Candover Investments plc (the "Company")
13 March 2009
Further to recent press speculation, the board of directors of the Company
confirms it has received indicative expressions of interest covering a range of
options for the business including potential offers for the Company.
The Company expects to enter into preliminary discussions with selected parties
but emphasises that there can be no certainty as to the outcome of such
discussions.
Further announcements will be made in due course as appropriate.
In accordance with Rule 2.10 of the City Code on Takeovers and Mergers, the
Company confirms that it has 21,778,580 ordinary shares of 25 pence each in
issue as at the close of business on 12 March 2009. The ISIN reference for
these securities is GB0001713154.
For further information, please contact:
Lexicon Partners 020 7653 6000
Matthew Lindsey-Clark
Merrill Lynch 020 7628 1000
David Melvin
Henrietta Baldock
Merrill Lynch International is acting as financial adviser and corporate broker
to the Company and no one else in connection with the matters described in this
announcement and will not be responsible to anyone other than the Company for
providing the protections afforded to clients of Merrill Lynch nor for giving
advice in relation to the matters described in this announcement.
Lexicon Partners is acting as financial adviser to the Company and no one else
in connection with the matters described in this announcement and will not be
responsible to anyone other than the Company for providing the protections
afforded to clients of Lexicon Partners nor for giving advice in relation to
the matters described in this announcement.
Dealing Disclosure Requirements
Under the provisions of Rule 8.3 of the Takeover Code (the "Code"), if any
person is, or becomes, "interested" (directly or indirectly) in 1% or more of
any class of "relevant securities" of the offeree company, all "dealings" in
any "relevant securities" of that company (including by means of an option in
respect of, or a derivative referenced to, any such "relevant securities") must
be publicly disclosed by no later than 3.30 pm (London time) on the London
business day following the date of the relevant transaction.

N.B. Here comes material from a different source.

12.314], [-10.087, 2.276, 12.332], [-14.094, -5.618, 12.351], [-6.012, 0.036, 12.278], [-6.047, -5.646, 12.379], [-11.671, -1.214, 13.417], [-11.81, -6.901, 13.475], [-3.582, -1.1, 13.274], [-8.51, -1.299, 13.45], [-8.418, -6.853, 13.326], [-8.563, 4.449, 13.56], [-12.396, -3.91, 13.994], [-4.312, 1.732, 13.894], [-4.33, -3.981, 13.932], [-7.939, -9.555, 14.039], [-7.689, 1.702, 13.835], [-7.709, -3.996, 13.855], [-10.121, -2.896, 14.716], [-10.034, -8.377, 14.734], [-10.129, 2.865, 14.824], [-5.999, -6.158, 14.704], [-14.214, -5.934, 14.7], [-6.067, -0.414, 14.621], [-8.1, -5.626, 15.029], [-8.146, 5.759, 15.108], [-8.104, 0.058, 14.873], [-12.085, -5.584, 15.131], [-4.049, 0.043, 14.999], [-12.012, 0.005, 15.102], [-10.093, -5.268, 14.773], [-2.087, 0.587, 15.484], [-10.06, 0.543, 14.905], [-6.131, -8.424, 15.128], [-6.014, 2.988, 14.931], [-6.015, -2.73, 14.955], [-11.334, -1.616, 16.558], [-12.776, -7.106, 16.67], [-3.919, -1.801, 15.856], [-7.996, -0.457, 16.854], [-8.227, -7.31, 16.242], [-7.904, 2.899, 16.658], [-10.339, 6.406, 17.515], [-14.447, 9.193, 18.046], [-12.041, 4.047, 17.72], [-16.072, 6.98, 17.945], [-13.706, 1.755, 18.094], [-17.798, 4.688, 17.844], [-15.29, -0.561, 17.955], [-19.371, 2.418, 17.954], [-16.83, -2.662, 17.89], [-20.953, 0.11, 18.055], [-7.589, 6.112, 18.032], [-11.561, 8.873, 17.788], [-9.172, 3.832, 17.959], [-13.159, 6.622, 17.87], [-10.888, 1.543, 18.04], [-14.814, 4.302, 17.961], [-12.535, -0.744, 17.972], [-16.454, 2.031, 17.745], [-14.036, -3.071, 18.177], [-18.191, -0.06, 18.011], [-7.686, 4.41, 20.29], [-11.728, 7.28, 20.185], [-9.296, 2.172, 20.263], [-13.374, 5.007, 20.231], [-10.939, -0.104, 20.243], [-14.999, 2.731, 20.266], [-12.526, -2.365, 20.299], [-16.587, 0.47, 20.231], [-14.161, -4.663, 20.348], [-18.202, -1.777, 20.225], [-8.939, 6.974, 20.202], [-12.934, 9.803, 20.281], [-10.532, 4.738, 20.189], [-14.557, 7.531, 20.253], [-12.142, 2.473, 20.251], [-16.196, 5.284, 20.254], [-13.78, 0.168, 20.295], [-17.795, 3.029, 20.204], [-15.389, -2.092, 20.287], [-19.41, 0.775, 20.283], [-9.022, 5.349, 22.581], [-13.058, 8.182, 22.581], [-10.637, 3.083, 22.581], [-14.672, 5.916, 22.581], [-12.251, 0.818, 22.581], [-16.286, 3.65, 22.581], [-13.865, -1.448, 22.581], [-17.901, 1.384, 22.581], [-15.479, -3.714, 22.581], [-19.515, -0.882, 22.581], [-10.233, 7.898, 22.581], [-14.269, 10.73, 22.581], [-11.847, 5.632, 22.581], [-15.883, 8.465, 22.581], [-13.462, 3.367, 22.581], [-17.497, 6.199, 22.581], [-15.076, 1.101, 22.581], [-19.111, 3.933, 22.581], [-16.69, -1.165, 22.581], [-20.726, 1.667, 22.581], [-10.328, 6.266, 24.889], [-14.364, 9.098, 24.889], [-11.943, 4.0, 24.889], [-15.978, 6.832, 24.889], [-13.557, 1.734, 24.889], [-17.592, 4.566, 24.889], [-15.171, -0.532, 24.889], [-19.207, 2.301, 24.889], [-16.785, -2.798, 24.889], [-20.821, 0.035, 24.889], [-7.503, 5.983, 24.889], [-11.539, 8.815, 24.889], [-9.118, 3.717, 24.889], [-13.153, 6.549, 24.889], [-10.732, 1.451, 24.889], [-14.768, 4.283, 24.889], [-12.346, -0.815, 24.889], [-16.382, 2.017, 24.889], [-13.96, -3.081, 24.889], [-17.996, -0.248, 24.889]]}, "structure_relaxed_by_DFT": {"cell_angstrom": [[-8.071, 5.665, 0.0], [-8.071, -11.329, 0.0], [0.0, 0.0, 30.389]], "elements": ["O", "O", "O", "O", "O", "O", "La", "La", "La", "O", "O", "O", "Sc", "Sc", "Sc", "Sc", "Sc", "Sc", "O", "O", "O", "La", "La", "La", "O", "O", "O", "O", "O", "O", "O", "O", "O", "O", "O", "O", "La", "La", "La", "O", "O", "O", "Sc", "Sc", "Sc", "Sc", "Sc", "Sc", "O", "O", "O", "La", "La", "La", "O", "O", "O", "O", "O", "O", "O", "O", "O", "O", "O", "O", "La", "La", "La", "O", "O", "O", "Sc", "Sc", "Sc", "Sc", "Sc", "Sc", "O", "O", "O", "La", "La", "La", "O", "O", "O", "O", "O", "O", "O", "O", "O", "O", "O", "O", "La", "La", "La", "O", "O", "O", "Sc", "Sc", "Sc", "Sc", "Sc", "Sc", "O", "O", "O", "La", "La", "La", "O", "O", "O", "O", "O", "O", "Ti", "Ti", "Ti", "Ti", "Ti", "Ti", "Ti", "Ti", "Ti", "Ti", "Al", "Al", "Al", "Al", "Al", "Al", "Al", "Al", "Al", "Al", "Ti", "Ti", "Ti", "Ti", "Ti", "Ti", "Ti", "Ti", "Ti", "Ti", "Al", "Al", "Al", "Al", "Al", "Al", "Al", "Al", "Al", "Al", "Ti", "Ti", "Ti", "Ti", "Ti", "Ti", "Ti", "Ti", "Ti", "Ti", "Al", "Al", "Al", "Al", "Al", "Al", "Al", "Al", "Al", "Al", "Ti", "Ti", "Ti", "Ti", "Ti", "Ti", "Ti", "Ti", "Ti", "Ti", "Al", "Al", "Al", "Al", "Al", "Al", "Al", "Al", "Al", "Al"], "positions_angstrom": [[-12.227, -4.773, 5.501], [-4.155, 0.891, 5.501], [-4.155, -4.773, 5.501], [-7.952, -10.438, 5.5], [-7.952, 0.891, 5.5], [-7.952, -4.773, 5.5], [-10.09, 0.109, 6.211], [-10.09, -5.555, 6.211], [-2.018, 0.109, 6.211], [-6.054, -7.992, 6.114], [-6.054, 3.338, 6.114], [-6.054, -2.327, 6.114], [-7.97, -2.997, 6.434], [-7.97, -8.661, 6.434], 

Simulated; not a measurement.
{"series": "A molecule breaks one of a surface atom's bonds (the etchant: HX; the proton's relay: none; the surface: Si(100)-(2×1), with one X on each dimer atom; the site: 1; the bond: to *Si (a back bond); the atom's end groups: X₂; the atom's bonds to the solid: 2; the earlier steps: 1 × X₂)", "what_changes": "the halogen X", "about": "These values are gathered from the members' own records, and the series may have further members that aren't given here. A pair of members is compared in the methods that have both. The methods disagree on it if two put it in opposite orders, each by more than any stated margin, and it's otherwise too close to tell if one is within that margin. Signs are counted likewise. A percentage is null where the mean size is within the margin. Agreement between methods doesn't show that they're right.", "quantities": [{"quantity": "the barrier from the lowest earlier minimum on the surface to the saddle, in eV", "methods_and_checks": [{"for": ["F", "Cl"], "about": "Plane-wave PAW DFT on slabs in the DFT code, with no zero-point terms. A learned potential proposed the structures, r²SCAN+rVV10 converged them, and any other method is a single point on those. Where 19 saddles from the same search were set against experiments, mostly for small molecules on silicon and metals, r²SCAN+rVV10's energy from the gas was off by 0.38 eV on average (76% of their mean size), and too low in 18. Against seven measured activation energies of eliminations from silanes, halodisilanes and germanes in the gas, r²SCAN+rVV10 with zero-point terms was off by 0.18 eV on average (8%), and missed our mark on the changes between like reactions (0.28 eV off, or about 100% of their mean size). On those molecules ωB97M-V (7%) and CCSD(T) (5%) met our marks. The highest step of one atom's removal didn't predict the measured activation energies of eight whole etches of Si and SiO₂, and missed our mark. Four of those, all by halogens or their atoms, had a stage for which no path to a stable product was found, and the other four were off by 1.0 eV on average (about 80%). RPBE has no dispersion term, so can put a state that dispersion binds, as it does a large adsorbed molecule, far too high. The methods' agreement is therefore also counted without it. A value “on a cluster” is a hybrid's on the slab, corrected to the named method on a cluster that is cut from it, and so isn't independent of that hybrid's."}, {"for": ["Br"], "about": "Plane-wave PAW DFT on slabs in the DFT code, with no zero-point terms. A learned potential proposed the structures, r²SCAN+rVV10 converged them, and any other method is a single point on those. Where 19 saddles from the same search were set against experiments, mostly for small molecules on silicon and metals, r²SCAN+rVV10's energy from the gas was off by 0.38 eV on average (76% of their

This requirement
will continue until the date on which an offer becomes, or is declared,
unconditional as to acceptances, lapses or is otherwise withdrawn or on which
the "offer period" otherwise ends. If two or more persons act together pursuant
to an agreement or understanding, whether formal or informal, to acquire an
"interest" in "relevant securities" of the offeree company, they will be deemed
to be a single person for the purpose of Rule 8.3.
Under the provisions of Rule 8.1 of the Code, all "dealings" in "relevant
securities" of the offeree company by an offeror or the offeree company, or by
any of their respective "associates", must be disclosed by no later than 12.00
noon (London time) on the London business day following the date of the
relevant transaction.
A disclosure table, giving details of the companies in whose "relevant
securities" "dealings" should be disclosed, and the number of such securities
in issue, can be found on the Takeover Panel's website at
www.thetakeoverpanel.org.uk .
"Interests in securities" arise, in summary, when a person has long economic
exposure, whether conditional or absolute, to changes in the price of
securities. In particular, a person will be treated as having an "interest" by
virtue of the ownership or control of securities, or by virtue of any option in
respect of, or derivative referenced to, securities.
Terms in quotation marks are defined in the Code, which can also be found on
the Panel's website. If you are in any doubt as to whether or not you are
required to disclose a "dealing" under Rule 8, you should consult the Panel.